First it is easy to feed the trained algorithm with sounds used for training and compare/visualize/measure errors of the output of our model with the residue corresponding to the original sound. They should sound and look fairly similar. Then new inputs from non training sets of sounds and noises should be tried. The output should also be compared with the residue of these new sounds. And finally other instruments will be tested as an input to the model. In any case, the output should sound like a violin. Readdition of the noise with the deterministic part of the sound will be tested and qualitatively compared to the original sound.

And after that ?

Some explorations of possibilities with this type of analysis/synthesis will include morphing between several sounds, controling timbre parameters, pitch-shifting, time-stretching, freezing the sound, equalizing, controling new types of effects, etc.
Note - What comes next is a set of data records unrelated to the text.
{"compound": "SnPbNF", "system": "2D sheet, both in-plane lattice constants changed by +2.4%", "method": "WC", "remark": "doubtful: it relaxed to a cell whose proportions differ from the given one's by over 8%", "D(E) averaged from about 0.2 eV below to about 0.2 eV above EF [states/eV per atom]": 0.488, "energy relative to the unstrained structure [meV/atom]": 6.138, "avg. in-plane σ2D (tension > 0) [N/m]": 1.047}
{"compound": "hexagonal Ga₂SeS", "space_group": "P-6m2", "system": "under biaxial strain of -1.5% in the (0001) plane, other dimensions fixed", "method": "PET-OMat-S+D3(BJ) (machine-learned potential)", "remark": "without LO-TO splitting", "highest phonon wavenumber at q = 0 (without LO–TO splitting) [cm-1]": 349, "experiment": "unstrained GaSe0.5S0.5 (alloy, layered hexagonal, P63/mmc): highest zone-centre phonon 340 cm⁻¹ (Raman spectroscopy)"}
{"compound": "trigonal AlScN₂", "space_group": "P3m1", "system": "pressurized to 8 GPa", "method": "DFT-PBE", "volumetric change [%]": -4.634}
{"compound": "rhombohedral GeSi₃", "space_group": "R3m", "system": "-1% equibiaxial strain in (0001)", "method": "DFT-PBEsol", "wavenumber of the lowest-lying optical phonon at the Brillouin zone centre (negative if imaginary) [cm-1]": 88.02}
{"compound": "orthorhombic InB₃N₃Sb", "space_group": "Pmm2", "method": "PBE+D3(BJ)", "average volume per atom [Å^3/atom]": 19}
{"compound": "orthorhombic WHfSiGe", "space_group": "Pmmm", "method": "DFT-r2SCAN", "calculated bandgap [eV]": 0.0}
{"compound": "wurtzite BeTe", "system": "+1.5% equibiaxial strain in (0001)", "method": "GW (G0W0 from PBEsol)", "calculated bandgap [eV]": 3.0, "experiment": "unstrained BeTe (zincblende, F-43m): band gap 2.7 eV"}
{"compound": "hexagonal Zn₅La", "space_group": "P6/mmm", "system": "under biaxial strain of -2.4% in the (0001) plane, other dimensions fixed", "method": "DFT-PBEsol", "D(E) averaged from about 0.2 eV below to about 0.2 eV above EF [states/eV per atom]": 0.360, "mean in-plane normal stress in the tension-positive convention [GPa]": -5.322}
{"compound": "cubic BiZrBaNaO₆", "space_group": "F-43m", "method": "DFT-r2SCAN", "average volume per atom [Å^3/atom]": 14}
{"compound": "trigonal Mo₃TaN₄", "space_group": "P-3m1", "method": "WC", "calculated bandgap [eV]": 0.0}
{"compound": "monoclinic InGa₃O₆", "space_group": "Cm", "system": "pressurized to 4 GPa", "method": "DFT-PBE", "average volume per atom [Å^3/atom]": 11}
{"compound": "trigonal ZnCdMg₂O₄", "space_group": "P3m1", "method": "PET-OMat-S (machine-learned potential)", "average volume per atom [Å^3/atom]": 13}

DFT results

Calculations on monoclinic C10H4Br2N4S4 (P2_1/c) with r2SCAN+rVV10 yield an energy above hull of 381 meV/atom, a cohesive energy of 4.82 eV/atom and a density of 2.19 g/cm³.
With DFT-r2SCAN, we obtain for Pu2TcH6 (Fm-3m) a volume of 10.8 Å³/atom.
With DFT-r2SCAN, we obtain for cubic SrAcB12 (Fm-3m) a wavelength (dip in reflectance) of 730 nm and a reflectance (dip in reflectance) of 3 %.
Calculations on tetragonal LiCoPdF6 (P4_2nm) with DFT-HSE06 yield a sizes of the largest moments within atomic spheres (Co) of 2.62 μB and a sizes of the largest moments within atomic spheres (Pd) of 0.65 μB.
Calculated properties

| compound | symmetry | system | method | remark | result | experiment |
|---|---|---|---|---|---|---|
| Al₃GaN₁₀Sc₆ | Amm2, #38 | - | DFT-PBE | - | formation energy -1.4 eV per atom | - |
| O₅Ta₂ | Pbam, #55 | - | DFT-PBEsol | - | electron effective mass 0.72 electron masses | - |
| MoSTe₃W | P3m1, #156 | neutral vacant Te site (site 1 of 3), 24-atom host supercell, chemical potentials taken from the elemental phases | r²SCAN+rVV10 | doubtful: it includes the strain energy of another functional's geometry | formation energy 2.4 eV | - |
| YAlO3 | R-3c | (11-20) surface, 10.5 Å film | DFT-r2SCAN | doubtful: it includes the strain energy of another functional's geometry | surface energy 1.5 J/m² | - |
| tetragonal Al₃Zr | - | - | r²SCAN+D3(BJ)-ATM | - | density of states within about 0.4 eV of the Fermi level 0.252 states/eV per atom | - |
| AsGa₅N₂P₂ | R3m, #160 | - | PET-OMAD-S (machine-learned potential) | - | volume 17 Å³ per atom | - |
| InO₄ScZn | R3m, #160 | Ga dopant on a Zn site, sublattice concentration 1/4 | DFT-r2SCAN | doubtful | net spin moment of the cell 0.124 μB; largest spin moment on one atom 0.025 μB | - |
| ordered Hf₀.₅Ti₀.₅C(10-10) surface | R-3m, #166 | 5.5-Å-thick slab | DFT (LDA) | doubtful: it includes the strain energy of another functional's geometry | surface energy 4.5 J/m² | - |
| SnPbSi2Ge4 | Cm | - | DFT-PBE | - | formation energy 0.1 eV per atom | - |
| Cs₃CuS | P6₃/mmc, #194 | - | DFT-PBEsol | - | electron effective mass 0.56 electron masses | - |
| Ba5Sn3 | Fmmm | As substituting for Sn (8-fold site), 1 in 12 | MACE-MPA-0 (machine-learned potential) | - | substitution energy -0.8 eV | - |
| GeSb₂Te₄ | - | Cd dopant on a Sb site (site 1 of 2) in a sheet, sublattice concentration 1/8 | DFT-PBEsol | - | calculated widest gap near the Fermi level 0.395 eV; calculated gap between filled and empty levels 0.000 eV | - |
| BaCu2PAs | I4mm | - | WC | - | calculated band gap 0.0 eV | - |
| beta-tin Si(001) surface | - | 7.9-Å-thick slab | DFT-r2SCAN | doubtful: it includes the strain energy of another functional's geometry | surface energy 0.9 J/m² | Si (Fd-3m): surface energy = 1.23 J/m² ({111} implied) |
| La₄N₃P | Pm-3m, #221 | - | DFT-PBE | - | bulk modulus 100 GPa | - |
| Ga4Te3S | P3m1 | neutral S-on-Te antisite (site 3 of 3), under -2% of biaxial strain in the (0001) plane, 32-atom cell, from the pure elements | DFT-r2SCAN | doubtful: it includes the strain energy of another functional's geometry | formation energy -0.9 eV | - |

Simulation summary

Within DFT (PBEsol), Ti10PdPt intermetallic (C2/m) (remark: doubtful: the cell and its end members may not have kept one structure) is found to have a formation energy referenced to the Cmmm phases of Ti5Pd and Ti5Pt of -2.105 meV/atom.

Computed values

r²SCAN gives BaLa₂Mn₆Si₆ (I4/mmm) a net magnetic moment μ of 0.00 μB/atom.
HSE gives LiO₆SbTl₂ (R3) a calculated electronic band gap of 1.98 eV.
Calculated properties

PET-OMat-S (machine-learned potential) gives Sc₃Ti₅P₈ (space group R3̄m) a ΔHf of -1.3 eV atom⁻¹.
SevenNet-0 (machine-learned potential) predicts that BaAl₂PbO₆ (space group R3̄) (remark: without LO-TO splitting) has a highest optical phonon frequency at Γ of 573 cm⁻¹.
PET-MAD-S 1.6 (machine-learned potential) gives AlB₄Sb₃As₂ (space group R3m) a polycrystalline shear modulus in the Voigt-Reuss-Hill approximation of 58.89 GPa, a VRH-averaged elastic modulus E of 145.7 GPa, an elastic constant C11 of 163.6 GPa, an elastic constant C12 of 37.57 GPa, an elastic constant C13 of 57.98 GPa and an elastic constant C33 of 208.8 GPa.
r2SCAN meta-GGA gives TiNb₃W₃Al (space group R3) (+1.5% [112̄0] uniaxial strain, lateral dimensions fixed) an electronic DOS in a window of about ±0.2 eV centered on the Fermi energy of 0.559 states/eV per atom, a strain energy of 4.022 meV per atom and a longitudinal stress in uniaxial tension (+) or compression (−) of 5.021 GPa.
r2SCAN meta-GGA gives In3Ga4AlP8 (space group Pm) (+4.5% shear strain between [100] and [010]) a hole effective mass (harmonic mean over directions) of 0.237 m₀, a strain energy of 4.445 meV per atom and a shear stress σs of 1.416 GPa.
rVV10 predicts that NbWS₂Se₂ (space group P3̄m1) has an average volume per atom of 21 A^3/atom.
r2SCAN meta-GGA predicts that La2IrIn8 (space group P4/mmm) has a ΔHf of -0.6 eV atom⁻¹.
PET-OMat-S (machine-learned potential) gives Ca₃NbFe₂S₉ (space group P3̄m1) a frequency of the lowest Γ-point optical mode (negative values denote imaginary frequencies) of -143.3 cm⁻¹.
SevenNet-l3i5 (machine-learned potential) predicts that Cu6AlSn (space group P-6m2) (remark: without LO-TO splitting) has a highest optical phonon frequency at Γ of 265 cm⁻¹.
HSE06+D3(BJ) predicts that Ga₂STe₂ (space group C2/m) (+2.4% shear deformation between [001] and [010]) has a theoretical bandgap of 1.6 eV.
r2SCAN meta-GGA gives MnCo₅Tl₆ (space group Cmmm) (+1% (001) biaxial strain) (remark: doubtful) an average volume per atom of 18 A^3/atom.
GFN1-xTB (tight binding) predicts that Ti3SnO8 (space group P2) (+1.5% uniaxial strain along [100], other dimensions held) has a hole effective mass (harmonic mean over directions) of 1.228 m₀, a strain energy of 1.573 meV per atom and a longitudinal stress in uniaxial tension (+) or compression (−) of 3.637 GPa.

DFT results

[r2SCAN+rVV10 shifted to the HSE06 gap] Tl2TiS3 in P21/m, monoclinic: calculated onset above band gap = 0.12 eV, onset of direct absorption at 10 per μm = 1.80 eV, direct absorption at 589 nm = 18 per μm, efficiency of an ideal solar cell 0.5 μm thick by direct absorption = 27.3 %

| Compound | Functional | Energy from the start [eV] |
|---|---|---|
| Si: silicon with 3 H added, structure 74cd87 | PBEsol | -0.26 |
Simulation summary

formula, space group, case, method, remark, result, observed
Cd₂HgS₂Se, Imm2, -, SevenNet-0+D3(BJ) (machine-learned potential), -, lowest Γ-point phonon frequency excluding acoustic modes (imaginary reported as negative) 21.73 cm-1, -
Ni₂Mn, P-3m1, -, PET-OMat-S (machine-learned potential), -, elastic constant C44 81.00 GPa; Poisson's ratio ν_H in the Hill approximation 0.283; longitudinal sound velocity v_l (polycrystalline) 5.807 km s⁻¹; polycrystalline transverse sound velocity 3.196 km s⁻¹; elastic Debye temperature θ_D 480.5 K, -
Al₅CuPt₂, Pm, "+3% biaxial strain in the (010) plane, other dimensions held", PBEsol, -, DOS near E_F (about ±0.2 eV) 0.307 states/eV per atom; strain energy 22.96 meV/atom; direction-averaged in-plane stress σ_ip (positive for tension) 7.861 GPa, -
Ga₆InP₂Sb₅, R3m, -, SevenNet-l3i5 (machine-learned potential), -, polycrystalline shear modulus in the Voigt-Reuss-Hill approximation 19.68 GPa; Hill-averaged Young's modulus 51.18 GPa; elastic constant C11 70.16 GPa; elastic constant C12 29.45 GPa; elastic constant C13 26.19 GPa; elastic constant C33 81.28 GPa, -
rock-salt ZrC, Fm-3m, -, PBE, -, formation enthalpy -0.93 eV atom⁻¹, formation enthalpy -197 kJ/mol (cubic)
zinc-blende MgSe, F-43m, -, HSE06@PBE, -, "theoretical direct gap E_g,dir 3.421 eV", "band gap 4.05 eV (zinc blende, 300 K)"
NbBiC₂, R3m, -, PBE+D3(BJ), doubtful: the cell is unstable against strain in DFT, elastic constant C11 193.5 GPa; elastic constant C12 84.00 GPa; elastic constant C13 20.07 GPa; elastic constant C33 54.88 GPa; elastic constant C44 -16.24 GPa, -
InY₂N₃, Immm, -, PBEsol, -, elastic Debye temperature θ_D 528.5 K, -
MnPdCo₂, P2₁/m, -, PBEsol, -, mean atomic volume 11.5 Å^3/atom, -
HfSeS, P-3m1, "+3% biaxial strain in the (0001) plane, other dimensions held", PBEsol0, -, theoretical band gap 1.91 eV, -
VHfO₄, Pmn2₁, -, CHGNet 0.3.0 (machine-learned potential), without LO-TO splitting, highest-frequency Γ mode without LO–TO splitting 588 cm-1, -
SnSi7C4Ge4, P3m1, at 20 GPa, PBEsol, -, theoretical band gap 0.00 eV, -
Hf₂PbBaO₆, P4/mmm, -, PBEsol, -, lattice parameter a 4.135 Å; c 8.265 Å; ρ_calc 9.372 g/cm^3; average nearest-neighbour interatomic distance 2.233 Å, -
ordered Zr₀.₂₅Ti₀.₇₅O₂, P-4m2, +1.5% uniaxial strain along [110], GW (G0W0 from PBE), -, theoretical band gap 3.60 eV, -
PtTiS₄, P2/m, -, PBE+D3(BJ), -, ρ_calc 5.654 g/cm^3; average nearest-neighbour interatomic distance 2.406 Å; lattice parameter a 5.440 Å; unit-cell parameter b 3.480 Å; c 5.762 Å; β (conventional cell) 91.83 °, -
cubic RuCaO₃, -, -, PBE, -, formation enthalpy -1.70 eV atom⁻¹, -
B27 TiSi, -, at 7.5 GPa, PBEsol, -, longest Si–neighbour distance in the first coordination sphere 2.699 Å; relative volume variation -4.328 %, -
ordered Mg₀.₂₅Zn₀.₇₅O, P3m1, -1.6% biaxial strain in the (0001) plane, GW (G0W0 from PBEsol), -, theoretical band gap 2.50 eV, "Mg0.25Zn0.75O (alloy, P63mc): band gap 3.83 eV (film, optical absorption)"
Sn2STe, P4/mmm, at 2 GPa, RPBE, without LO-TO splitting, highest-frequency Γ mode without LO–TO splitting 104 cm-1, -
CO2, Ima2, -2% biaxial strain in the (010) plane, PBE+D3(BJ), -, theoretical band gap 6.97 eV, -
antifluorite Rb₂S, -, at 1 GPa, r2SCAN, -, theoretical band gap 2.47 eV, -
ordered K₀.₅Li₀.₅TaO₃, R3, at 1.5 GPa, SevenNet-l3i5+D3(BJ) (machine-learned potential), -, mean atomic volume 12.2 Å^3/atom, -
NiCoSi₂, Pmm2, -, LDA, -, DOS near E_F (about ±0.2 eV) 0.488 states/eV per atom; mean Fermi speed 3.190 10⁵ m/s; largest local spin magnetic moment μ_spin 0.002 μB, -
TiSiO4, F-43m, -, PBEsol, -, lattice parameter a 7.929 Å; ρ_calc 1.865 g/cm^3; average nearest-neighbour interatomic distance 1.662 Å, -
Hf2Ga3 (Fdd2) by r2SCAN -> cell volume per atom 17 Å³ per atom [experiment: volume 17.53 Å³/atom (diffraction)]
TlAgMnTe2 (No. 119) by r2SCAN+rVV10 -> cell volume per atom 28 Å³ per atom
HfPdAs (Pnma) by r2SCAN -> cell volume per atom 17 Å³ per atom
MnFeCrO4 (No. 74) by r2SCAN -> cell volume per atom 11 Å³ per atom
IrTe2Br (No. 51) by r2SCAN+rVV10 -> cell volume per atom 30 Å³ per atom
Lu2TeO6 (P21212) by HSE06 -> cell volume per atom 13 Å³ per atom
Gd3Au3Sb4 (No. 220) by r2SCAN+rVV10 -> cell volume per atom 24 Å³ per atom
AuXeF3 (No. 8) by r2SCAN+D4 -> cell volume per atom 21 Å³ per atom
Cr5O8 (P-1) by r2SCAN -> cell volume per atom 10 Å³ per atom
BaSrZnF6 (No. 107) by r2SCAN -> cell volume per atom 14 Å³ per atom
Eu2(SO4)F2 (C2) by r2SCAN -> cell volume per atom 15 Å³ per atom
IrTeI (P42/mmc) by rev-vdW-DF2 -> cell volume per atom 29 Å³ per atom
YAuTe2 (No. 113) by r2SCAN+rVV10 -> cell volume per atom 28 Å³ per atom
Y2BeB2O7 (No. 113) by r2SCAN -> cell volume per atom 10 Å³ per atom
KTaS3 (No. 36) by r2SCAN+rVV10 -> cell volume per atom 27 Å³ per atom
SrMg2P2 (P-3m1) by r2SCANh -> cell volume per atom 23 Å³ per atom
Mn2O7 (No. 35), treated as non-magnetic by PBE -> cell volume per atom 23 Å³ per atom [experiment: Mn2O7 (P21/c): volume 14.65 Å³/atom (diffraction)]
Mo2BC (Cmcm) by r2SCAN -> cell volume per atom 10 Å³ per atom
Cs3(OH)3·2H2O (No. 6) by r2SCAN+rVV10 -> cell volume per atom 14 Å³ per atom
YZrF7 (No. 74) by PBE -> cell volume per atom 22 Å³ per atom
ordered Rb0.5K0.5MgH3 (No. 123) by HSE06 -> cell volume per atom 13 Å³ per atom
CoNi3Ge3Sb (No. 6) by r2SCAN -> cell volume per atom 14 Å³ per atom
Li3ZnAlS4 (No. 4) by r2SCANh -> cell volume per atom 19 Å³ per atom
KLi2Be3P3 (No. 12) by r2SCAN -> cell volume per atom 18 Å³ per atom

Deterministic/noise sound separation in real time

So far, I talked about controling synthesis/sound processing in real-time. If we want to control it with perceptual parameters such as pitch, loudness, noisiness or brightness coming from an instrument, we need to analyze the sound in real-time. This implies a new set of technical issues that were not necessary when analyzing a sound for training purposes. Moreover, lots of difficulties in the analysis comes from the fact that the sound is noisy. Succeeding in separating the harmonic structure from the noise of the instrument is making the extraction of these parameters much easier and more robust. I am very interested in implementing a real-time version of a separation algorithm.

And there is more

The technique described here can be applied to other music related problems : sound compression, sound source separation, echo/reverb cancelation, acoustics, music perception, etc.